The scientific debate over many current trans-boundary environmental problems is often heated and frustrating because the problems are very complicated and do not lend themselves to easy solutions. Not surprisingly the G-8 platform of the most wealthy and powerful countries is turning into a talking shop high on rhetoric and low on results. Ever since the Kyoto Protocol was accepted as the basic framework to pursue policy changes to help reduce the dangers of global warming, several rounds of such high profile G-8 Summits have been held. However such annual summits are falling short of the expectations on many counts. What is equally perplexing is the stranglehold of the United States (as the only remaining superpower and leading economic powerhouse) on climate change politics, which is looking ominous given the manner in which it has rejected the call for setting specific targets and a timetable for reducing Green House Gas (GHG) emissions.
By refusing to concede on emission reduction targets the US also derides the agenda for sustainable development arrived at during the landmark Rio summit in 1992. That the US is not keen to respect multilateral agreements clearly manifests in its refusal till date to sign the Kyoto Protocol. Washington it may be mentioned remains the only country among the present G 8 not to have done so. The landmark 1997 Kyoto Protocol had set specific objectives for reductions in Green House Gas (GHG) emissions of industrialized countries including a number of economies in transition. The US intransigence on this issue was similarly responsible for the breakdown during the Conference of Parties (COP) to the UN framework Convention on climate change held a few years back in Bonn. As of today the impasse on the main sticking points such as GHG reduction targets, emissions trading, implementation of GHG reducing activities and issues that were important to developing countries such as capacity building, transfer of technology and financial assistance are yet to be resolved.
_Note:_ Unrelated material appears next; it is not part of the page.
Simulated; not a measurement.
{"formula": "CoC2N4H2", "space_group": "Pnnm", "property": "lattice thermal conductivity", "of": {"temperature_K": 300}, "method": {"name": "the phonons' Boltzmann equation with three-phonon, four-phonon and isotope scattering but none by spins, and wave-like tunnelling between branches, on forces from r²SCAN", "program": "The DFT code, phono3py 4.13 and FourPhonon 1.3, with our own scripts for the force constants", "known_error": "In our tests near 300 K, some in PBEsol, crystals that were too anharmonic for this method or had imaginary modes came out at 0.3 to 4 times the measured value."}, "notes": ["The crystal is taken as perfectly ordered, and any mixing of its elements on one kind of site, as in a solid solution, would usually lower the conductivity, and greatly if their masses differ widely.", "The forces are those of the ferromagnetic state that was calculated, at 0 K. Heat that the spins carry is left out, and so is their scattering of phonons. That scattering would lower the lattice's part, above all where the spins are disordered. In our test at 300 K, MnF₂, MnO and MnTe, and NiO and Fe₂O₃ with a U, came out at 0.7 to 1.4 times their measured conductivities, but Cr₂O₃ at 3.4 times.", "An element's sites are numbered in the order in which the structure lists them.", "Wavevectors q are in the reciprocal axes of the conventional cell.", "The remaining notes are on the crystal's structure and ground state.", "r²SCAN can choose the wrong magnetic order, or give one to a crystal that really has none."], "caution": "Some of these results are doubtful; see the notes after them.", "values": {"conductivity_W_per_m_K": null}, "structure": {"cell": {"a": 6.581, "b": 8.629, "c": 3.261}, "sites": [["Co", "2a", 0, 0, 0], ["C", "4g", 0.1692, 0.3457, 0], ["N", "4g", 0.0766, 0.2299, 0], ["N", "4g", 0.2823, 0.469, 0], ["H", "4g", 0.1994, 0.5688, 0]], "relaxed_in": "r²SCAN", "starting_structure": "a calculated one from the Materials Project"}, "ground_state": {"method": "r²SCAN", "program": "dft", "energy_above_hull_meV_per_atom": 173, "magnetic_order": "ferromagnetic"}, "notes_on_the_results": {"notes": ["The conductivity isn't settled, since the calculation gives its phonons a mean width of 8.4% of their frequencies, which is too wide for the method, whose limit is 8%. That width may be the method's error, since the crystal has stiff bonds, with phonons up to 3461 cm⁻¹, and where such bonds swing, as in a molecular ion, this method can overstate four-phonon scattering. Without four-phonon scattering, whose calculated rates are unsure once they are so high, the mean width would be 1.9%. The fitted force constants give no imaginary phonon.", "The solution itself came to 4.06 W/(m K), as a mean over directions. That and the figures below may be far off, and count as no values. In our tests, crystals that were too anharmonic mostly came out at 0.4 to 0.9 times their measured conductivities, but CuI at 4 times. The force constants were fitted to the forces in 78 randomly displaced supercells, with Born charges found by perturbation theory with PBEsol+U, on the crystal as relaxed in that, with a U of 3.32 eV on Co.", "By direction, the solution came to 3.00 W/(m K) along a, 4.36 along b and 4.82 along c.", "The heat capacity is 2.30 MJ/(m³ K). In displacements as large as classical thermal motion's, the cubic forces are 17% of the harmonic ones. The strongest bonds set that figure, which says little of a loosely held atom. Over all the modes, most of which carry little heat, the phonons' widths are on average 8.4% of their frequencies, and would be 1.9% without four-phonon scattering. Four-phonon collisions make 38% of the scattering of those that carry the heat.", "Half of the heat is carried by phonons below 68 cm⁻¹, and nine tenths below 168, in a spectrum that reaches 3461 and whose widest gap runs from 2284 to 3447. Half is carried by free paths of over 14 nm, in modes that hold 1.9% of the heat capacity. Half is carried by phonons that are faster than 3.6 km/s, and half by those that live longer than 3.8 ps. These medians follow whichever modes still carry the heat, so more scattering can raise them.", "By frequency, 35% of the heat is carried below 50 cm⁻¹, and from there, in steps of 25 cm⁻¹, the shares are 22, 16, 9, 5, 3, 3, 2 and 2%, with 3% above 250. By branch, counted from the lowest at each wavevector, the first 6 carry 23, 25, 20, 12, 6 and 3%, and the other 48 together 12%.", "These are the 8 modes with the largest shares of the heat on this mesh of 455 wavevectors, each with its number of equivalent wavevectors, its frequency, speed and lifetime, and their joint share: branch 1 at q = (1/7, 0, 1/13), ×4, 35 cm⁻¹, 4.0 km/s, 19 ps, 2.7%; branch 2 at q = (1/7, 1/5, 1/13), ×8, 45 cm⁻¹, 4.8 km/s, 7.3 ps, 2.6%; branch 3 at q = (0, 0, 1/13), ×2, 43 cm⁻¹, 5.3 km/s, 15 ps, 2.3%; branch 3 at q = (1/7, 0, 1/13), ×4, 45 cm⁻¹, 4.9 km/s, 11 ps, 2.2%; branch 3 at q = (1/7, 0, 0), ×2, 35 cm⁻¹, 4.6 km/s, 21 ps, 2.0%; branch 4 at q = (1/7, 1/5, 1/13), ×8, 69 cm⁻¹, 5.5 km/s, 4.0 ps, 1.9%; branch 1 at q = (1/7, 1/5, 1/13), ×8, 28 cm⁻¹, 2.5 km/s, 18 ps, 1.8%; branch 2 at q = (1/7, 0, 1/13), ×4, 38 cm⁻¹, 4.3 km/s, 10 ps, 1.6%. The modes nearest Γ also stand for the longer waves that the mesh misses, so their shares, and those of the lowest frequencies, depend on the mesh. The four-phonon rates are sampled at random, so the lifetime and share of a mode that is scattered mostly that way can be far off.", "It would be 69% higher without four-phonon scattering, the same with one isotope of each element, and 1% lower by relaxation times, which treat every collision as resisting the flow. Tunnelling between modes gives 13% of it, or 0.51 W/(m K), which is left out of the shares of the heat above. Our own correction for the longest sound waves, which phono3py's mesh samples poorly, gives 10% of the conductivity. In grains of 100 nm, whose walls scatter every phonon, it is 3.42 W/(m K), or 84% as much. That includes 0.51 W/(m K) of tunnelling, which was calculated again with the walls' scattering added to the modes' widths. Of the heat in those grains, tunnelling aside, half is carried below 74 cm⁻¹ and nine tenths below 180, and the lowest three branches carry 63%. With tunnelling, the conductivity within such a grain is 2.40 W/(m K) along a, 3.81 along b and 4.05 along c. Tunnelling isn't calculated again for the mean values without four-phonon scattering and with one isotope of each element, but is held at 0.51 W/(m K).", "By the fitted force constants, the lowest optical mode at Γ is 59 cm⁻¹, moving the atoms mostly along c, with 59% of its kinetic energy on Co and 39% on N (24% on N2 and 14% on N1); and the lowest mode of the waves that double the cell, at q = (1/2, 0, 0), is 35 cm⁻¹, moving the atoms mostly along c, with 48% of its kinetic energy on Co, 39% on N (22% on N2 and 18% on N1) and 11% on C. Under 40 cm⁻¹ the fit can be off by tens of cm⁻¹, and can hide a weak instability. A mode can be low because its atoms are heavy, so these shares needn't show which atom is held most loosely.", "At 300 K its phonons are strongly damped. Heat then also shifts their frequencies, which is left out, and can change the value by a third or more. The widths and the four-phonon share may be too high, and the conductivity too low, since the crystal has stiff bonds, with phonons up to 3461 cm⁻¹, and where such bonds swing, as in a molecular ion, this method can overstate four-phonon scattering. Hydrogen's zero-point motion is large, and its effect on the force constants is left out. In our test, r²SCAN gave LiH 1.5 times its measured conductivity, and NaH 3 times a pressed pellet's.", "A separate calculation of its harmonic spectrum, by frozen waves, found no imaginary mode at its own wavevectors.", "The remaining notes are on the crystal's structure and ground state.", "Without a U, the gap in r²SCAN of a compound with moments on an open d shell can be several times too narrow."]}, "run_times": {"this_property": ["Drawing of randomly displaced supercells: 2 s on 4 vCPUs (AMD EPYC).", "r²SCAN single point, 82 runs (spin-polarised): from 19 s (54 atoms, 10 k-points) to 4.2 min (90 atoms, 2×2×2 k-mesh) on 16 vCPUs, summing to 74 min.", "PBEsol+U single point, 5 runs (18 atoms, spin-polarised): from 5 s (36 k-points, light settings) to 17 s (60 k-points) on 4 vCPUs (Intel Xeon), summing to 48 s.", "PBEsol+U search for the lowest filling of the orbitals, 2 runs (18 atoms, 20 k-points, spin-polarised, light settings): 6 to 33 s each on 4 vCPUs (Intel Xeon).", "PBEsol+U relaxation (18 atoms, 60 k-points, spin-polarised, 8 steps): 11 s on 16 vCPUs (AMD EPYC).", "PBEsol+U single point with band energies, 2 runs (18 atoms, 192 k-points, spin-polarised): 7 s (bands at 85 k-points) and 8 s (bands at 17 k-points) on 16 vCPUs (AMD EPYC).", "PBEsol+U single point with band energies (18 atoms, 192 k-points, bands at 8 k-points, spin-polarised): 13 s on 4 vCPUs (Intel Xeon).", "PBEsol+U DFPT permittivity and Born charges with their ground state (18 atoms, 72 k-points, further k-points of its own for the field's response, spin-polarised): 93 s on 16 vCPUs (Intel Xeon).", "phono3py and FourPhonon, phonon Boltzmann transport with three-phonon scattering and randomly sampled four-phonon processes, after a fit of force constants to given forces (18 atoms, 455 three-phonon q-points): 3.3 min on 16 vCPUs (Intel Xeon).", "Together these used 21 vCPU-hours."]}}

While the issues are many, the crux of the matter is on how to get political commitments to cut GHG emissions by specified levels. Unfortunately, the reverse is happening and it so happens that now the US President instead of taking the political initiative is suggesting that the developing countries, particularly India and China, were responsible for most greenhouse gas emissions leading to climate change. This is a reckless statement on the part of Bush and deviates from the real issue. Instead of playing a blame game, the US was expected to rally together a collective effort to deal with the problem. But his negative attitude has only exposed the insincerity of the world’s most powerful country and the man leading it. What the Indian Prime Minister Manmohan Singh suggested as “common but differentiated responsibility” makes more sense as any effort to reduce the impact of global warming will require collective responsibility, both of the developed and developing countries and definitely not Washington’s prescription, for that will spell doom for the future health of planet earth.